Friday, September 27, 2013

September College Drank

Special emphasis to Drank, since zomg ~college~ (but not really).
There was a "Labor Day Weekend" post saved as a draft here, but:
  1. It is clearly no longer labor day
  2. The only thing in the draft was a picture of an Old Fashioned from Ordinary.
I'm struggling to decide what I want this blog to be when I'm not baking. Perhaps I lack the genuine passion for an authentic food blog since I allow the patriarchy that is college dorms hinder my creative baking. Perhaps I could simply review cool foods and drinks I've eaten while out and about? But then I turn into an instagram foodie, which, god forbid, I actually have become. (let me know if you want to follow my instagram!) Feel free to judge me, because I am mad judging myself.
I've never been very good at making decisions--I spent an entire week driving everyone insane over class decisions this year. As a result, I have scattered pictures of food taken quasi-half-heartedly just as incase I ever wanted to post them on a blog. Which I've now decided, heck, why not? I'm not writing deep, emotional posts about my food. I'm not writing for an acclaimed audience. Heck, I'm not even writing. I'm just spewing stream of consciousness onto the internet, and as we all know, the internet REALLY needs less of that.

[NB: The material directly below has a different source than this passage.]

DFT results

Experimentally, Na5Al3F14 (P4/mnc) has a = 7.019, c = 10.41 Å (chiolite). At the SCAN level, Na5Al3F14 (space group P4/mnc) shows an a-axis lattice constant of 6.917 Å and a c-axis lattice parameter of 10.293 Å. When AuLaSb2 (P4/nmm) is measured, a = 4.434, c = 10.472 Å (tetragonal ZrCuSi2 type, powder XRD). At the vdW-DF2 level, AuLaSb₂ (space group P4/nmm) shows an a-axis lattice constant of 4.701 Å and a c-axis lattice parameter of 10.745 Å. Experimentally, NiMn (P4/mmm) has a = 2.61, c = 3.49 Å (diffraction). At the vdW-DF2 level, NiMn (space group P4/mmm) shows an a-axis lattice constant of 2.622 Å and a c-axis lattice parameter of 3.653 Å. Experimentally, NbCo2 (Fd-3m) has a = 6.755 Å (MgCu2 type). According to optB86b-vdW, C15 NbCo2 (space group Fd-3m) has an a-axis lattice constant of 6.683 Å. In the lab, BaHgSe2 (Pmc21) shows a = 4.358, b = 14.881, c = 7.59 Å (153 K, diffraction, on the paper's own axes). At the DFT (r2SCAN) level, BaHgSe2 (space group Pmc21) shows an a-axis lattice constant of 4.424 Å, a cell parameter along the b axis of 15.045 Å and a c-axis lattice parameter of 7.698 Å. Experimentally, YSi2 (P6/mmm) has a = 3.85, c = 4.14 Å (AlB2 type). According to DFT (r2SCAN), AlB2-type yttrium disilicide has an a-axis lattice constant of 4.068 Å. In the lab, GeS (Pnma) shows a = 10.494, b = 3.642, c = 4.305 Å (orthorhombic layered, single crystal, 300 K, single-crystal XRD, on the paper's own axes). According to BEEF-vdW, orthorhombic germanium(II) sulfide has an a-axis lattice constant of 11.127 Å, a cell parameter along the b axis of 3.666 Å and a c-axis lattice parameter of 4.607 Å. When MoN (P63mc) is measured, a = 5.742, c = 5.619 Å (hexagonal delta, powder XRD). At the PBE0 level, δ-molybdenum mononitride (space group P6₃mc) shows an a-axis lattice constant of 5.695 Å and a c-axis lattice parameter of 5.602 Å. Experimentally, In2Na2GeS6 (Cc) has a = 12.165, b = 7.821, c = 12.236 Å (single crystal, 293 K, single-crystal X-ray diffraction, on the paper's own axes). According to HSE06+D3, In₂Na₂GeS₆ (space group Cc) has an a-axis lattice constant of 12.124 Å, a cell parameter along the b axis of 7.581 Å, a c-axis lattice parameter of 12.157 Å and an angle between the a and c axes of 109.47 °. In experiments on LaSi (Pnma), a = 8.392, b = 3.999, c = 6.062 Å (X-ray diffraction, on the paper's own axes). At the hybrid DFT (HSE06) level, FeB-type lanthanum monosilicide shows an a-axis lattice constant of 8.366 Å, a cell parameter along the b axis of 4.054 Å and a c-axis lattice parameter of 6.041 Å. Experiment gives Eu2ZnGe2OS6 (P-421m) a = 9.397, c = 6.159 Å (powder XRD). According to rev-vdW-DF2, Eu2ZnGe2OS6 (space group P-421m) has an a-axis lattice constant of 9.343 Å and a c-axis lattice parameter of 6.107 Å. When NiLaO2 (P4/mmm) is measured, a = 3.958, c = 3.363 Å (infinite-layer tetragonal, 300 K, powder XRD). According to hybrid DFT (HSE06), NiLaO₂ (space group P4/mmm) has an a-axis lattice constant of 3.970 Å and a c-axis lattice parameter of 3.330 Å. In the lab, AgGdGe (P-62m) shows a = 7.17, c = 4.241 Å (hexagonal ZrNiAl-type, single crystal, 300 K, powder XRD). At the optB88-vdW level, AgGdGe (space group P-62m) shows an a-axis lattice constant of 7.229 Å and a c-axis lattice parameter of 4.242 Å. In experiments on Co3V (P63/mmc), a = 5.032, c = 12.27 Å (diffraction). According to DFT (PBE), Co₃V (space group P6₃/mmc) has an a-axis lattice constant of 4.976 Å and a c-axis lattice parameter of 12.127 Å. When Rb2ZrF6 (P-3m1) is measured, a = 6.16, c = 4.82 Å (diffraction). At the r2SCAN+D3 level, rubidium hexafluorozirconate (Rb₂ZrF₆) (space group P-3m1) shows an a-axis lattice constant of 6.087 Å and a c-axis lattice parameter of 4.728 Å. In the lab, Co2B (I4/mcm) shows a = 5.016, c = 4.22 Å (CuAl2 type, X-ray powder diffraction). According to revPBE+D3, Co2B (space group I4/mcm) has an a-axis lattice constant of 4.900 Å and a c-axis lattice parameter of 4.177 Å. In the lab, Ca3WO6 (P21/c) shows a = 5.546, b = 5.809 Å (powder X-ray diffraction, on the paper's own axes). According to rVV10, Ca3WO6 (space group P21/c) has an a-axis lattice constant of 5.569 Å, a cell parameter along the b axis of 5.855 Å, a c-axis lattice parameter of 9.765 Å and an angle between the a and c axes of 124.42 °. In the lab, AlSb (F-43m) shows a = 6.136 Å (sphalerite, 298 K). At the hybrid DFT (HSE06) level, aluminium antimonide (AlSb) shows an a-axis lattice constant of 6.171 Å. As measured, FeTi (Pm-3m) has a = 2.975 Å (CsCl type). According to r2SCAN+D3, CsCl-type FeTi has an a-axis lattice constant of 2.923 Å. In the lab, CsIO3 (R3m) shows a = 6.605 Å. According to revTPSS, caesium iodate (CsIO₃) (space group R3m) has an a-axis lattice constant of 6.643 Å and a c-axis lattice parameter of 8.168 Å. Experiment gives ErPO4 (I41/amd) a = 6.863, c = 6.007 Å (zircon). According to SCAN, ErPO4 (space group I41/amd) has an a-axis lattice constant of 6.804 Å and a c-axis lattice parameter of 5.956 Å. Experiment gives PbCl2 (Pnma) a = 7.608, b = 4.525, c = 9.03 Å (on the paper's own axes). According to PBE+D3, cotunnite (lead dichloride) has an a-axis lattice constant of 7.601 Å, a cell parameter along the b axis of 4.541 Å and a c-axis lattice parameter of 9.115 Å. In experiments on Al2O3 (R-3c), a = 4.763 Å (sapphire). At the r2SCAN+D4 level, α-aluminium oxide shows an a-axis lattice constant of 4.748 Å and a c-axis lattice parameter of 12.963 Å. In experiments on GaN (F-43m), a = 4.5 Å (zincblende, 298 K). According to vdW-DF-cx, zincblende gallium mononitride (space group F-43m) has an a-axis lattice constant of 4.513 Å.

So to reference number 2 of my short list from above, Labor Day Weekend was the first, and currently most recent going-out-to-bars-with-friends outing I've had. Yea I know, I'm super cool. We went to both Briq and Ordinary that evening. Briq was rather disappointing for several combined reasons of poor drinks, poor service, and strange liability forms attesting that should us, 21+ students get excessively drunk, we won't blame Briq...
Ordinary was great though! I had an Old Fashioned pictured below in grainy, instagram glory. 
look! #nofilter. Its that good.
To be quite honest, I've always enjoyed just the simple act of drinking and having light and reasonably intelligent conversations with friends over the going out aspect of college. There's only so much juice that can mask ethanol-like Kirkland signature vodka (actually, no amount of juice can mask that horrid smell and taste). I'm not much of a dancer either. Say what you will about what that means about my ability to let loose and be confident in myself. (But seriously, my attempts to dance usually involve me trying to be funny and looking like a frightening jellyfish). 
But I'm liking the trajectory my last year of college is heading towards--less dark dance floors, more dim-lit conversations.

Monday, August 26, 2013

Simplicity: Plain Old Biscuits

Simplicity is a word deeply twisted in the notion of nostalgia. We all feel that looking back, things were easier, less complicated. But it's only because we're looking at them through rosy hued glasses, to use a cliche. But at the end of the day, things were hard and not simple then, and nor are they now.


 I mean, when I see biscuits I think, oh, Little House on the Prairie, Laura Ingalls Wilder, well mainly when she was still just Laura Ingalls. And man, those were not simple times. Come on. But even Laura wished for easier days. One story line that sticks out to me from the series was in the books after she married Almanzo, they move in and start a life together that is essentially a struggle bus. I think this was in the book The First Four Years, but basically their farm is a total fail, Almanzo gets sick, one of their babies dies, and there's a huge ass fire that burns everything, and the most important thing that Laura saves is this huge shiny plate they got as a wedding present. I really don't know why I remember that plate. But yea, those were hard years. And I'm pretty sure I thought they would have gotten a divorce at some point, but I guess divorce wasn't really a thing back then.


Lucky for me and my random impulses to bake biscuits, biscuits are 20000 times easier to make than farming or running a little house on the prairie. Probably because they needed all that time to well,  actually farm instead of whip up intricate macarons or something.
Recipe from Joy of Baking. As one would expect, best served hot. Also #nofilter #toolazytoiphotoediteven #suchapro.